At one home in East Walnut Hills, there are no locks on the doors so vagrants can walk right in.
"Homeless people were coming in and breaking out the windows, sleeping in the house, urinating. Feces was in there. They were tearing down the blinds. They were stealing the sinks." Said Sharon Norman who lives across the street.
Long time resident Melvin Lumpkin says abandoned properties attract trouble.
"They've had a lot of drug transactions in this particular yard," Lumpkin said.
It's a scenario that happens over and over and brings down property values. Kevin Wright with the Walnut Hills Redevelopment Foundation says abandoned properties can be reported with the Cincinnati City Hall Mobile app.
"You can see that house pop on your phone. It will tell you the address of the house and you just type in that the front door is wide open, the weeds are overgrown, the windows are broken and the city receives those requests and comes out and fixes the problem," Wright explained.
Bill Jacoby, supervising sanitarian with the Cincinnati Health Department, says his agency is flooded with complaints.
"Since the foreclosure crisis a few years ago, the number of complaints related to these abandoned properties continues to rise for the past several years. We've averaged between 11,000 and 12,000 complaints a year," said Jacoby.
Ed Cunningham with the Cincinnati's Code Enforcement Department says the city has a program to tear down some of the worst properties.

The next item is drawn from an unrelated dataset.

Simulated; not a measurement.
{"formula": "HfRhCuZn", "space_group": "I-4m2", "property": "optical response and colour of a metal", "method": {"name": "r²SCAN", "program": "dft", "known_error": "In our tests on 21 metals, its reflectance near 633 nm missed the measured one by 4 percentage points in the median, but by 19 to 28 in copper, TiN and AuAl₂, and in an earlier test by 38 in VN."}, "notes": ["The spectrum is that of independent particles, without local fields or spin–orbit coupling. The free electrons' damping isn't calculated, but taken as 0.1 eV. The transitions between bands are smeared by 0.1 eV, and their lifetimes, which would smooth peaks and dips, are left out.", "A reflectance is a flat surface's at normal incidence, and the colour is that of its mirror reflection in daylight. They and ε are means over polarisations. The film is free-standing and has that mean ε, and the sunlight is AM1.5G. The sphere is far smaller than the wavelength, and a value for a range is a mean over photon energy. The dip is the lowest clear local minimum from 390 to 750 nm, and its place is only rough.", "r²SCAN puts the filled d bands of Cu too high, so any transitions from them begin too low, in a true metal by some tenths of an eV.", "The lowest plasmon is taken as the first energy at which ε₁ rises through zero with an ε₂ under 2, or under 5 if that zero is sharp. The strongest peak of energy loss can lie far higher. Over 8 eV ε₁ often grazes zero, so the plasmon can be many eV wide, and another zero could have counted. Its energy hasn't been tested against measurement."], "values": {"unscreened_plasma_energy_of_free_electrons_eV": 2.51, "least_unscreened_plasma_energy_over_polarisations_eV": 1.45, "polarisation_of_plasmon_and_onset": "across c", "lowest_plasmon_eV": 14.21, "interband_onset_eV": null, "reflectance_percent": {"450 nm": 45, "550 nm": 52, "633 nm": 55, "650 nm": 55}, "permittivity_at_633_nm": {"ε1": 3.6, "ε2": 25}, "dip_in_reflectance": {"wavelength_nm": 460, "reflectance_percent": 45}, "interband_ε2": {"0.5 eV": 64, "0.75 eV": 46, "1 eV": 37, "1.25 eV": 25, "1.5 eV": 25, "2 eV": 24, "3 eV": 19, "5 eV": 10}, "colour_CIELAB": {"L*": 77, "a*": 1, "b*": 6, "C*": 6}, "sunlight_absorbed_by_an_opaque_piece_percent": 45, "daylight_through_a_10_nm_film_percent": 22, "width_of_hyperbolic_range_eV": 0.0, "absorption_of_a_small_sphere_in_water_um2_per_um3": {"400 to 700 nm": 12, "700 to 1350 nm": 4.5}, "mean_interband_ε2_from_800_to_2500_nm": 37}, "structure": {"cell": {"a": 3.971, "c": 7.522}, "sites": [["Hf", "2a", 0, 0, 0], ["Rh", "2c", 0, 0.5, 0.25], ["Cu", "2d", 0, 0.5, 0.75], ["Zn", "2b", 0, 0, 0.5]], "relaxed_in": "r²SCAN", "starting_structure": "a calculated one from the Alexandria database"}, "ground_state": {"method": "r²SCAN", "program": "dft", "energy_above_hull_meV_per_atom": 102, "magnetic_order": "none"}, "notes_on_the_results": {"notes": ["The free electrons' plasma energy is 2.51 eV (2.9 across c and 1.4 along c). The plasmon is given for light polarised across c, where the crystal conducts best. That polarisation's ε₁ first rises through zero at 0.32 eV, but with an ε₂ of 69 that is too damped to count as a plasmon. The lowest zero that is sharp, or has little loss, is the plasmon at 14.21 eV.", "Up to 8 eV, the mean ε₂ of the transitions between bands has local peaks of 66 at 0.5 eV and 14 at 4.6 eV. For light polarised across c, the ε₂ of the transitions between bands is already over 1 at 0.3 eV, the lowest energy that is looked at, so no onset is given. A clear window, in which it stays under 1 just above the plasmon, is looked for only where the plasmon lies under 5 eV.", "At 633 nm, depending on the polarisation, it reflects 54% across c and 56% along c, a contrast of 2 points.", "Between 0.5 and 5 eV, a small sphere of it in water absorbs with its most prominent peak at 3.84 eV, where its cross-section for each volume is 38 μm² per μm³ and ε is −2.5 + 8.6i for the polarisation that absorbs most. By 5 eV that cross-section has risen further, to 53. The sphere's plasmon needs ε₁ near −3.5 and a small ε₂.", "From 3.06 eV to 3.49 eV, ε₁ is negative for one polarisation and positive for another, and that is the widest of several such stretches. But to count as hyperbolic it has to be larger in size than ε₂ in both, and no such range is 0.05 eV wide. Within that stretch it comes nearest at 3.32 eV, where ε is 2.6 + 16i across c and −7.1 + 21i along c."]}, "run_times": {"this_property": ["r²SCAN single point with independent-particle optics (4 atoms, 972 k-points, 486-point k-mesh for the optics, 67 bands, k·p interpolation between the k-points): 40 s on 4 vCPUs (Intel Xeon)."]}}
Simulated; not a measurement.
{"formula": "PbS", "space_group": "Fm-3m", "property": "surface energy and band edges", "of": {"face": "(1 0 0)", "termination": "PbS, with PbS at 2.97 Å beneath it as cut"}, "method": {"name": "r²SCAN+rVV10 on a slab, with HSE06 for the band edges that are marked so", "program": "dft", "known_error": "In our tests on ten faces, ionisation energies were on average 0.4 eV off in HSE06 and 0.8 in r²SCAN, and up to 1.1 and 1.7 too low (MgO), and seven faces' affinities 0.3 and 0.4 eV off on average, and up to 0.9 and 1.2; the surface energy is untested."}, "notes": ["The cut breaks 11.3 Pb–S (2.97 Å) bonds per nm², for the two new faces together.", "The slab is bare and stoichiometric. A learned potential (PET-OMat) chose its cut and starting positions, from which r²SCAN+rVV10 relaxed it, with its middle held. A reconstruction may have been missed.", "The remaining notes are on the crystal's structure and ground state.", "The ground state's two gaps alone don't show whether spin–orbit coupling has inverted the bands.", "Without spin–orbit coupling, the gap in r²SCAN+rVV10 of a compound of Pb, Bi or Po can be far wider than the real one, as it is in PbTe and Bi₂Te₃.", "With spin–orbit coupling a gap in r²SCAN+rVV10 is usually too narrow, unless the bands are inverted, so it needn't be nearer the real one than the gap without."], "caution": "Some of these results are doubtful; see the notes after them.", "values": {"surface_energy_J_per_m2": 0.38, "ionisation_energy_eV": 4.27, "electron_affinity_eV": 3.69, "ionisation_energy_hse06_eV": 4.36, "electron_affinity_hse06_eV": 3.55, "gap_at_face_eV": 0.59, "tensile_surface_stress_averaged_over_directions_N_per_m": 0.3, "outer_atoms_move_out_from_slab_middle_A": {"Pb": -0.05, "S": -0.09}}, "measured": ["Measured on PbS (Fm-3m): electron affinity 4.6 eV (300 K).", "Measured on PbS (Fm-3m): ionisation energy 5 eV (photoemission threshold)."], "structure": {"cell": {"a": 5.941}, "sites": [["Pb", "4a", 0, 0, 0], ["S", "4b", 0.5, 0.5, 0.5]], "relaxed_in": "r²SCAN+rVV10", "starting_structure": "a measured one from the Crystallography Open Database", "slab": {"atoms": 14, "thickness_A": 20.8, "surface_cell": {"a": 4.2, "b": 4.2, "gamma": 90.0}}}, "ground_state": {"method": "r²SCAN+rVV10", "program": "dft", "energy_above_hull_meV_per_atom": 0, "magnetic_order": "none"}, "notes_on_the_results": {"notes": ["The values leave out spin–orbit coupling, which takes the crystal's gap from 0.59 to 0.10 eV, and can move both band edges. If it inverts the bands, the real face may have states that cross the gap."]}, "run_times": {"this_property": ["The learned potential PET-OMat, first guess at the structure, which DFT may not use (2 atoms): 7 s on 4 vCPUs (Intel Xeon).", "The learned potential PET-OMat, screening and relaxations of candidate slabs, 3 runs (at most 128 atoms): from 26 s (1 face) to 53 s (7 faces) on 16 vCPUs, summing to 1.9 min.", "r²SCAN+rVV10 relaxation in a fixed cell (10 atoms, 36 k-points, cell with vacuum, 3 steps): 33 s on 4 vCPUs (AMD EPYC).", "r²SCAN+rVV10 relaxation in a fixed cell, 7 runs (cell with vacuum): from 30 s (14 atoms, 36 k-points, 3 steps) to 7.2 min (64 atoms, 8 k-points, 5 steps) on 16 vCPUs, summing to 19 min.", "r²SCAN+rVV10 single point, 9 runs: from 4 s (2 atoms, 588 k-points) to 57 s (24 atoms, 9 k-points, cell with vacuum) on 4 vCPUs (AMD EPYC), summing to 2.6 min.", "r²SCAN+rVV10 single point, 7 runs (cell with vacuum): from 16 s (20 atoms, 28 k-points) to 2.0 min (64 atoms, 15 k-points) on 16 vCPUs, summing to 5.2 min.", "r²SCAN+rVV10 single point with band energies, 4 runs (cell with vacuum): from 9 s (14 atoms, 49 k-points, bands at 23 k-points) to 4.8 min (64 atoms, 15 k-points, bands at 18 k-points) on 16 vCPUs, summing to 7.0 min.", "r²SCAN+rVV10 single point with band energies (2 atoms, 7×7×7 k-mesh, bands at 1 k-point): 2 s on 4 vCPUs (AMD EPYC).", "HSE06 single point with band energies (2 atoms, 7×7×7 k-mesh, bands at 1 k-point): 7 s on 16 vCPUs (Intel Xeon).", "HSE06 single point, 4 runs (cell with vacuum): from 22 s (10 atoms, 16 k-points) to 98 min (48 atoms, 6 k-points) on 16 vCPUs, summing to 1.8 h.", "Together these used 38 vCPU-hours.", "These runs were for 4 cuts of its faces together."]}}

"The Hazard Abatement Program demolishes abandoned, obsolete, dilapidated or blighted property if the owner is unable or unwilling to repair them or demolish them themselves," Cunningham explained.
The demolitions are funded through an $11 million state grant. Up to 600 abandoned homes in the city will be demolished this year.
Gail Paul with the Port of Greater Cincinnati Development Authority says the wrecking ball isn't the only solution.
"There are many other properties that have redevelopment value. They have historic value, and we work directly with communities, very closely targeting those to bring new life to those properties," said Paul.